Re: More on Italian briga, brigare, and brigante

From: Arnaud Fournet
Message: 60167
Date: 2008-09-20

----- Original Message -----
From: "tgpedersen" <tgpedersen@...>
To: <cybalist@yahoogroups.com>


I felt it was a problem that the words of the type *(a)ku/a(n)t- meant
both "cover" and "hunt" which seemed to me incompatible:
http://tech.groups.yahoo.com/group/cybalist/message/51041
http://tech.groups.yahoo.com/group/cybalist/message/51053
http://tech.groups.yahoo.com/group/cybalist/message/59612
Actually the solution is pretty obvious: the "hunt" sense was once
"lie in wait", the active sense must be later.
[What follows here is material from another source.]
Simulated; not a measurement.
{"formula": "La2Mg2Rh4B", "space_group": "I4/mmm", "property": "relaxed structure and formation energy", "method": {"name": "r²SCAN", "program": "dft", "known_error": "On alloys and other crystals with few anions or none in our tests, it missed measured formation enthalpies by 0.05 eV per atom and volumes by 1.5% on average. Its competing phases and elements may have used any of our builds. Put on one zero, their energies agreed within 0.13 meV per atom in nine of ten, but about one magnetic run in fifty ended in another state."}, "notes": ["A learned potential took the relaxation's first steps, and DFT finished it. No distortion of lower symmetry was looked for, except any that an order of spins or orbitals brings, so the crystal may be unstable against one.", "The hull is built from a list of measured and predicted phases of these elements, in the same method. Most of those were relaxed by a learned potential and then loosely by DFT, which in a few left the potential's cell as it was.", "In our tests the cohesive energies of 22 transition metals missed by 0.4 eV per atom on average, and a compound carries its elements' errors in proportion.", "The states at the Fermi level are averaged over about 0.1 eV.", "Our list of phases has no other structure of this formula, so none was compared."], "caution": "Some of these results are doubtful; see the notes after them.", "structure": {"cell": {"a": 6.387, "c": 7.934}, "sites": [["La", "4d", 0, 0.5, 0.25], ["Mg", "4e", 0, 0, 0.3143], ["Rh", "8h", 0.2332, 0.2332, 0], ["B", "2a", 0, 0, 0]], "relaxed_in": "r²SCAN", "before_relaxation": {"source": "a calculated one from the Alexandria database", "space_group": "I4/mmm", "cell": {"a": 6.395, "c": 8.003}, "sites": [["La", "4d", 0, 0.5, 0.25], ["Mg", "4e", 0, 0, 0.311], ["Rh", "8h", 0.2349, 0.2349, 0], ["B", "2a", 0, 0, 0]]}}, "values": {"formation_energy_eV_per_atom": -0.574, "energy_above_hull_meV_per_atom": 94, "cohesive_energy_eV_per_atom": 4.93, "band_gap_eV": 0.0, "states_at_fermi_level_per_eV_per_atom": 0.5, "unenhanced_sommerfeld_coefficient_mJ_per_K2_per_mol_of_atoms": 1.17, "density_g_per_cm3": 7.68, "volume_Å3_per_atom": 17.98, "magnetic_order": "none", "dimensions_of_bonding": 3, "is_polar": false, "nearest_neighbours_Å": {"Rh–B": 2.11, "Mg–B": 2.49, "La–Rh": 3.01}, "neighbours": {"La": "8 Rh at 3.01 Å and 4 Mg at 3.23 Å [distorted cuboctahedron]", "Mg": "1 B at 2.49 Å, 4 Rh at 2.82 Å, 1 Mg at 2.95 Å and 4 La at 3.23 Å", "Rh": "1 B at 2.11 Å, 2 Mg at 2.82 Å, 2 Rh at 2.98 Å and 4 La at 3.01 Å", "B": "4 Rh at 2.11 Å and 2 Mg at 2.49 Å [BRh₄Mg₂ octahedron, uneven bonds]"}, "shortest_distances_of_other_pairs_Å": {"La–La": 3.97}, "lowest_mixture_of_other_formulas": [{"formula": "Mg2Rh2B", "space_group": "Cmmm", "share_of_atoms": 0.556, "formation_energy_eV_per_atom": -0.554, "structure_is_from": "OQMD"}, {"formula": "LaRh", "space_group": "P6_3/mmc", "share_of_atoms": 0.444, "formation_energy_eV_per_atom": -0.812, "structure_is_from": "Alexandria"}], "energy_above_that_mixture_meV_per_atom": 94}, "notes_on_the_results": {"notes": ["In a separate calculation of its elastic constants at 0 K, a strain lowered the structure's energy, so it came out mechanically unstable. These values are for it undistorted.", "The formation energy is relative to double hcp La, hcp Mg, fcc Rh and α-rhombohedral B.", "No lower state came from starting with parallel or opposed spins."]}, "run_times": {"relaxation_and_ground_state": ["The learned potential PET-MAD, first guess at the structure, which DFT may not use (9 atoms): 18 s on 4 vCPUs (AMD EPYC).", "r²SCAN single point, 10 runs: from 7 s (9 atoms, 192 k-points, light settings) to 22 s (9 atoms, 192 k-points, spin-polarised, light settings) on 4 vCPUs, summing to 2.4 min.", "r²SCAN single point (18 atoms, 96 k-points, spin-polarised, light settings): 9 s on 16 vCPUs (Intel Xeon).", "r²SCAN relaxation (9 atoms, 7×7×7 k-mesh, 5 steps): 7 s on 16 vCPUs (AMD EPYC).", "r²SCAN single point with band energies (9 atoms, 7×7×7 k-mesh, bands at 145 k-points): 9 s on 16 vCPUs (AMD EPYC).", "Together these used 17 vCPU-minutes."]}}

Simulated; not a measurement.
{"formula": "Sr3YCoO6", "space_group": "R-3c", "property": "surface energy and band edges", "of": {"face": "(1 1 -2 0)", "termination": "2 Sr, with 2 O at 0.21 Å beneath it as cut"}, "method": {"name": "r²SCAN+U (U = 2.3 eV on Co) on a slab, with HSE06 for the band edges that are marked so", "program": "dft", "known_error": "In our tests on ten faces, ionisation energies were on average 0.4 eV off in HSE06 and 0.8 in r²SCAN, and up to 1.1 and 1.7 too low (MgO), and seven faces' affinities 0.3 and 0.4 eV off on average, and up to 0.9 and 1.2; the surface energy is untested. No slab in those tests had a U."}, "notes": ["The cut breaks 25.7 Sr–O (2.56 to 2.70 Å) bonds per nm², for the two new faces together.", "With a U, the d or f electrons at a face may have several states, and no other was sought.", "The slab is bare and stoichiometric. A learned potential (PET-OMat) chose its cut and starting positions, from which r²SCAN+U relaxed it, with its middle held. A reconstruction may have been missed.", "The remaining notes are on the crystal's structure and ground state.", "In a compound of low-spin Fe, Co or Ni without moments, the gap in r²SCAN+U can be too wide as well as too narrow."], "caution": "Some of these results are doubtful; see the notes after them.", "values": {"surface_energy_J_per_m2": 1.05, "ionisation_energy_eV": 3.52, "electron_affinity_eV": 0.54, "ionisation_energy_hse06_eV": 4.24, "electron_affinity_hse06_eV": -0.09, "tensile_surface_stress_averaged_over_directions_N_per_m": 0.9, "outer_atoms_move_out_from_slab_middle_A": {"Sr": -0.19}}, "structure": {"cell": {"a": 9.689, "c": 11.137}, "sites": [["Sr", "18e", 0.3689, 0, 0.25], ["Y", "6a", 0, 0, 0.25], ["Co", "6b", 0, 0, 0], ["O", "36f", 0.0214, 0.1736, 0.393]], "relaxed_in": "r²SCAN+U (U = 2.3 eV on Co)", "starting_structure": "a guess, made by putting other elements into another crystal's structure, and relaxing or resizing it with learned potentials", "slab": {"atoms": 110, "thickness_A": 24.2, "surface_cell": {"a": 6.71, "b": 9.3, "gamma": 93.4}}}, "ground_state": {"method": "r²SCAN+U", "program": "dft", "energy_above_hull_meV_per_atom": 0, "magnetic_order": "none"}, "notes_on_the_results": {"notes": ["The band edges in HSE06 rest on its gap for the crystal, of 4.33 eV. If this gap lies between the filled and the empty d levels of Co, HSE06 may overstate it, since in pyrite it sets such levels over 1 eV farther apart than GW does (Zhang and Jiang, 2021, Front. Chem. 9, 747972)."]}, "run_times": {"this_property": ["The learned potential PET-OMat, first guess at the structure, which DFT may not use (22 atoms): 7 s on 4 vCPUs (AMD EPYC).", "The learned potential PET-OMat, screening and relaxations of candidate slabs, 5 runs: from 50 s (at most 128 atoms, 1 face) to 5.1 min (at most 128 atoms, 12 faces) on 16 vCPUs (AMD EPYC), summing to 12 min.", "r²SCAN+U relaxation in a fixed cell, 7 runs (cell with vacuum): from 24 s (66 atoms, 6 k-points, 4 steps) to 14 min (132 atoms, 18 k-points, 6 steps) on 16 vCPUs, summing to 28 min.", "r²SCAN+U single point, 28 runs: from 11 s (66 atoms, 4 k-points, cell with vacuum) to 31 min (132 atoms, 45 k-points, cell with vacuum) on 16 vCPUs, summing to 2.5 h.", "r²SCAN+U single point, 4 runs (22 atoms): from 25 s (54 k-points) to 47 s (63 k-points) on 4 vCPUs (Intel Xeon), summing to 2.2 min.", "r²SCAN+U single point with band energies, 3 runs (cell with vacuum): from 1.7 min (110 atoms, 9 k-points, bands at 17 k-points) to 45 min (132 atoms, 45 k-points, bands at 17 k-points) on 16 vCPUs (Intel Xeon), summing to 50 min.", "r²SCAN+U single point with band energies, 2 runs (22 atoms, bands at 1 k-point): 12 s (3×3×3 k-mesh) and 13 s (32 k-points) on 4 vCPUs (Intel Xeon).", "HSE06 single point with band energies (22 atoms, 32 k-points, bands at 1 k-point): 18 s on 16 vCPUs (AMD EPYC).", "HSE06 single point, 3 runs (cell with vacuum): from 53 s (66 atoms, 4 k-points) to 17 min (88 atoms, 6 k-points) on 16 vCPUs, summing to 19 min.", "Together these used 69 vCPU-hours.", "These runs were for 9 cuts of its faces together."]}}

That matches "cover,
hide" pretty well.

I think Hont and Hunte belong with the *skeut- river names provided
http://tech.groups.yahoo.com/group/cybalist/message/54799
by Udolph.

Torsten

================
I don't think these words can be put together :
1. Hunt is an Uralic loanword. Cf. Moksha kunda 'capture, hunt'.
According to me, cognate to *gh_bh "seize".
2. House *hu:s and *ku:t look like Yeniseian words from PIE *gher 'house,
garden'.
Zero grade ghr- > qur- or xur depending of which Yeniseian language you look
at.
3. *sko:h-az is unclear. Yeniseian ce:se "shoe" can be from k^eH1-s
'covering'.
I suppose Germanic can be from *s-koH1-k-

I suppose you are trying to create some substratic embrouillamini around
Germanic,
with a- mobile as invited guest star.
I restate that this a- mobile is an indo-european feature.
Cf. Latin A-mi-cus and Mi-tra from *mei 'exchange / friendship'.